> EXERCISE SET
1: According to the post on Matplotlib and visualization in Python, in which city and state were the PyCon and PyData conferences held?
2: List the three PyCon sessions that the post on Matplotlib and visualization in Python names in the sentence beginning "Pycon had".

Atoms 2 Bits

Applied Analytics in Retail and Supply Chain Management

Matplotlib and the Future of Visualization in Python

Last week, I had the privilege of attending and speaking at the PyCon and PyData conferences in Santa Clara, CA. As usual, there were some amazing and inspiring talks throughout: I would highly recommend browsing through the videos as they are put up on pyvideo.

One thing I spent a lot of time thinking, talking, and learning about during these two conferences was the topic of data visualization in Python. Data visualization seemed to be everywhere: PyData had two tutorials on matplotlib (the second given by yours truly), as well as a talk about NodeBox OpenGL and a keynote by Fernando Perez about IPython, including the notebook and the nice interactive data-visualization it allows. Pycon had a tutorial on network visualization, a talk on generating art in Python, and a talk on visualizing Github.

The latter of these I found to be a bit abstract -- more discussion of visual design principles than particular tools or results -- but contained one interesting nugget: though D3 is the current state-of-the-art for publication-quality online, interactive visualization, practitioners often use simpler tools like matplotlib or ggplot for their initial data exploration. This was a thought echoed by Lynn Cherny in her presentation about NodeBox OpenGL: it has some really nice features which allow the creation of beautiful, flexible, and interactive graphics within Python. But if you just want to scatter-plot x versus y to see what your data looks like, matplotlib might be a better option.

> EXCERPTED RECORDS
Computed values

r2SCANh predicts that C12H10Cl2HgN2O4 [P-1] (-3% biaxial strain parallel to (001)) has a calculated band gap of 3.47 eV.

PET-OMat-S (machine-learned potential) gives Ti4FeCo3 [I4/mmm] (ordered, space group I4/mmm, 50% unlike pairs) a shear modulus (Hill average) of 63.89 GPa, a Young's modulus (Hill average) of 168.8 GPa, a highest zone-centre vibration of the computed cell of 326.5 cm⁻¹, an energy relative to the P4/mmm order of 2.781 meV/atom, a Poisson's ratio (Hill average) of 0.321 and a longitudinal speed of sound in a polycrystal of 6.019 km/s.

SOGGA11 predicts that CuSbSn [R-3m] has a formation energy of -0.03 eV/atom.

DFT-r2SCAN gives SrLaGa8 [C2/m] (+0.5% biaxial strain in the (001) plane) a longest distance from Ga to its first shell of neighbours of 2.625 Å.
Computed values

[GGA-PBE] zinc-blende GaBi: lattice parameter a = 6.455 Å, ρ = 6.883 g cm⁻³, mean NN distance = 2.795 Å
PBEsol run on Ba2SrPbTe4 in P2/m, on the lattice of Ba2SrCaTe4 finished: K0 = 38 GPa
SevenNet-l3i5 (machine-learned potential) run on SrMnIn3 in Pm-3m finished: K0 = 25 GPa
PBEsol run on rubidium oxide (Rb₂O) in Pnma finished: K0 = 21 GPa
PBEsol run on CsKOsO4 in I-4 finished: K0 = 16 GPa
r²SCAN run on hafnium iron gold silicide (HfFeAuSi₂) in I4̄m2 finished: K0 = 186 GPa
r²SCAN run on spinel Co₃Se₄ finished: K0 = 115 GPa
rev-vdW-DF2 run on 1T-HfTe₂ in P3̄m1 finished: K0 = 29 GPa
MACE-MPA-0 (machine-learned potential) run on Ti5In4Al in P4/mmm finished: K0 = 100 GPa
PET-OMat-S (machine-learned potential) run on intermetallic CrRePt₆ in P4/mmm finished: K0 = 206 GPa
PET-OMat-S (machine-learned potential) run on intermetallic TaNb₅W₄Al₂ in I4mm finished: K0 = 192 GPa
r²SCAN run on AlGa₃BAs₅ in R3m, on the lattice of Ga3AlBP5 finished: K0 = 130 GPa
r²SCAN run on intermetallic Pd₂AlPb₃ in Fmm2 finished: K0 = 71 GPa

Calculated properties

crystal	symmetry	method	formation enthalpy [eV per atom]
NiMo2O6	Pbcn	r2SCAN+U	-1.78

{"formula": "rhombohedral Al4C3", "case": "-2.4% uniaxial strain along [11-20]", "xc": "PBEsol", "remark": "without LO-TO splitting", "top zone-centre optical mode [cm⁻¹]": 856, "expt.": "Al4C3 (R-3m): highest zone-centre phonon 864 cm⁻¹ (the highest of six Raman-active modes, at room temperature, by Raman spectroscopy, on a powder)"}
{"formula": "Ba2LiAuAs2", "sg": "P-6m2", "case": "+2% biaxial strain in the (10-10) plane, other dimensions held", "xc": "r2SCAN+rVV10", "electronic DOS in a window of about ±0.2 eV centered on the Fermi energy [states/eV per atom]": 0.023, "strain energy [meV per atom]": 7.486, "⟨σ_∥⟩ (tension positive) [GPa]": 2.119}
{"formula": "ordered InSe2.5S0.5", "sg": "P1", "case": "+2% uniaxial strain along [001]", "xc": "PET-OMAD-S+D3(BJ) (machine-learned potential)", "remark": "without LO-TO splitting", "top zone-centre optical mode [cm⁻¹]": 298}
{"formula": "VN", "sg": "I41md", "xc": "SCAN0", "remark": "doubtful", "theoretical minimum vertical band gap [eV]": 1.396}
{"formula": "Ga2BP3", "sg": "I-4m2", "xc": "PET-OMAD-S (machine-learned potential)", "remark": "without LO-TO splitting", "top zone-centre optical mode [cm⁻¹]": 644}
{"formula": "Ba2CaSeO6", "sg": "Fm-3m", "xc": "MACE-MPA-0+D3(BJ) (machine-learned potential)", "atomic volume [A^3/atom]": 14.0}
{"formula": "Ta2Nb3CN4", "sg": "P-6m2", "xc": "PBEsol", "remark": "without LO-TO splitting", "top zone-centre optical mode [cm⁻¹]": 696}
{"formula": "Hf2CoN", "sg": "Cmcm", "xc": "r2SCAN", "electronic DOS in a window of about ±0.2 eV centered on the Fermi energy [states/eV per atom]": 0.623}
{"formula": "Na3HgF6", "sg": "R3", "case": "at 4 GPa", "xc": "BLYP", "atomic volume [A^3/atom]": 14.0}
{"formula": "ordered SnZnS0.5Se1.5", "sg": "R3m", "xc": "r2SCAN", "remark": "without LO-TO splitting", "top zone-centre optical mode [cm⁻¹]": 293}
{"formula": "RbCdIrI2Br2Cl2", "sg": "P1", "xc": "r2SCAN", "ω_max(Γ) of the simulation cell [cm⁻¹]": 309.6, "enthalpy of mixing ΔH_mix from the C2 end members RbCdIrBr4Cl2 and RbCdIrI4Cl2 [meV per atom]": -5.404}
{"formula": "RbLuRuH6", "sg": "F-43m", "xc": "HLE16", "mean electronic dielectric constant ε_∞": 4.694, "directionally averaged long-wavelength refractive index": 2.167, "birefringence (n_e − n_o)": 0.000}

Computed values

Within r2SCAN, tetragonal CrNi6Sn [P4/mmm] is found to have a DOS near EF (about ±0.2 eV) of 0.932 states/eV per atom, a spin polarization near the Fermi level of 40.29 % and a maximum site-projected spin moment of 2.256 Bohr magnetons.
tetragonal MgSc3Au2 [P4/mmm] was studied in LDA, where its DOS near EF (about ±0.2 eV) equals 0.970 states/eV per atom.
CaZn4Cu [Cmmm] / DFT-LDA (remark: doubtful) / mixing energy relative to CaCu5 and CaZn5 in the P6/mmm structure: -18.94 meV per atom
Cr2AlC MAX phase [P63/mmc] was studied in PBEsol, Reuss's bound at 300 K, where its PBEsol Reuss bulk modulus K_R at 300 K equals 192.6 GPa. As measured, it has a bulk modulus of 166 GPa (compression in a diamond-anvil cell). Within PBEsol, Reuss's bound at 300 K, KBaOs4P4 [Cmmm] is found to have a PBEsol Reuss bulk modulus K_R at 300 K of 70 GPa.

{"compound": "Ta2SrLi2Te7", "space_group": "I4/mmm", "method": "PBEsol", "unit cell dimension a [Å]": 5.597, "lattice constant c [Å]": 20.91, "density [g cm⁻³]": 6.879, "average nearest-neighbor distance [Å]": 2.815}
{"compound": "zinc metasilicate (ZnSiO3)", "space_group": "C2/m", "method": "PBE", "unit cell dimension a [Å]": 12.31, "cell parameter along the b axis [Å]": 2.855, "lattice constant c [Å]": 5.818, "density [g cm⁻³]": 4.775, "average nearest-neighbor distance [Å]": 1.776, "conventional unit-cell parameter β [°]": 105.8, "measured": "ZnSiO3 (ilmenite, R-3): density 5.253 g/cm³ (X-ray density, powder X-ray diffraction)"}
{"compound": "MoSeTe", "space_group": "P-6m2", "method": "PBE+D3(BJ)", "unit cell dimension a [Å]": 3.384, "lattice constant c [Å]": 13.21, "density [g cm⁻³]": 7.674, "average nearest-neighbor distance [Å]": 2.625}
{"compound": "FeMnC2O6", "space_group": "R-3", "system": "+1.5% biaxial strain in the (0001) plane", "method": "PBE", "unit cell dimension a [Å]": 4.834, "lattice constant c [Å]": 15.37, "density [g cm⁻³]": 3.698, "average nearest-neighbor distance [Å]": 1.480, "shortest O nearest-neighbour distance [Å]": 1.300, "longest center-to-vertex distance in the O coordination polyhedron [Å]": 1.300}
{"compound": "Zr3HfCN3", "space_group": "Amm2", "method": "PBEsol", "unit cell dimension a [Å]": 3.227, "cell parameter along the b axis [Å]": 6.473, "lattice constant c [Å]": 9.136, "density [g cm⁻³]": 8.809, "average nearest-neighbor distance [Å]": 2.266}
{"compound": "HfZr2TiO8", "space_group": "P-4m2", "system": "at 16 GPa", "method": "PBE", "unit cell dimension a [Å]": 3.496, "lattice constant c [Å]": 10.12, "density [g cm⁻³]": 7.211, "average nearest-neighbor distance [Å]": 2.022}
{"compound": "MoWTeSe3", "space_group": "P1", "system": "+1% uniaxial strain along [001]", "method": "r2SCAN+rVV10", "unit cell dimension a [Å]": 3.353, "cell parameter along the b axis [Å]": 5.871, "lattice constant c [Å]": 13.88, "density [g cm⁻³]": 8.070, "average nearest-neighbor distance [Å]": 2.564, "shortest Se nearest-neighbour distance [Å]": 2.533}
{"compound": "Na2NBr", "space_group": "P-6m2", "method": "r²SCAN", "unit cell dimension a [Å]": 3.970, "lattice constant c [Å]": 11.97, "density [g cm⁻³]": 2.844, "average nearest-neighbor distance [Å]": 2.423}
{"compound": "Ca3SiSe", "space_group": "P3m1", "method": "r²SCAN", "unit cell dimension a [Å]": 4.695, "lattice constant c [Å]": 7.512, "density [g cm⁻³]": 2.631, "average nearest-neighbor distance [Å]": 2.962}
{"compound": "Al4NiTm", "space_group": "Cmcm", "method": "PBE", "unit cell dimension a [Å]": 4.040, "cell parameter along the b axis [Å]": 15.24, "lattice constant c [Å]": 6.627}
{"compound": "Al2In2NAs3", "space_group": "Pm", "system": "-1.2% uniaxial strain along [100]", "method": "LDA", "unit cell dimension a [Å]": 5.348, "cell parameter along the b axis [Å]": 3.818, "lattice constant c [Å]": 8.057, "density [g cm⁻³]": 5.273, "average nearest-neighbor distance [Å]": 2.247, "shortest As nearest-neighbour distance [Å]": 2.408}
{"compound": "Na2O", "space_group": "Fm-3m", "system": "-1.2% uniaxial strain along [111]", "method": "PBE", "unit cell dimension a [Å]": 5.584, "density [g cm⁻³]": 2.365, "average nearest-neighbor distance [Å]": 2.396, "shortest Na nearest-neighbour distance [Å]": 2.396, "longest center-to-vertex distance in the Na coordination polyhedron [Å]": 2.425, "mean lateral strain ε_lat [%]": 0.336, "measured": "unstrained Na2O (Fm-3m): density 2.39 g/cm³ (298 K); unstrained Na2O (fluorite, Fm-3m): a = 5.55 Å (X-ray diffraction)"}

> LIST OF ANSWERS
1: Santa Clara, CA

2:
- a tutorial on network visualization
- a talk on generating art in Python
- a talk on visualizing Github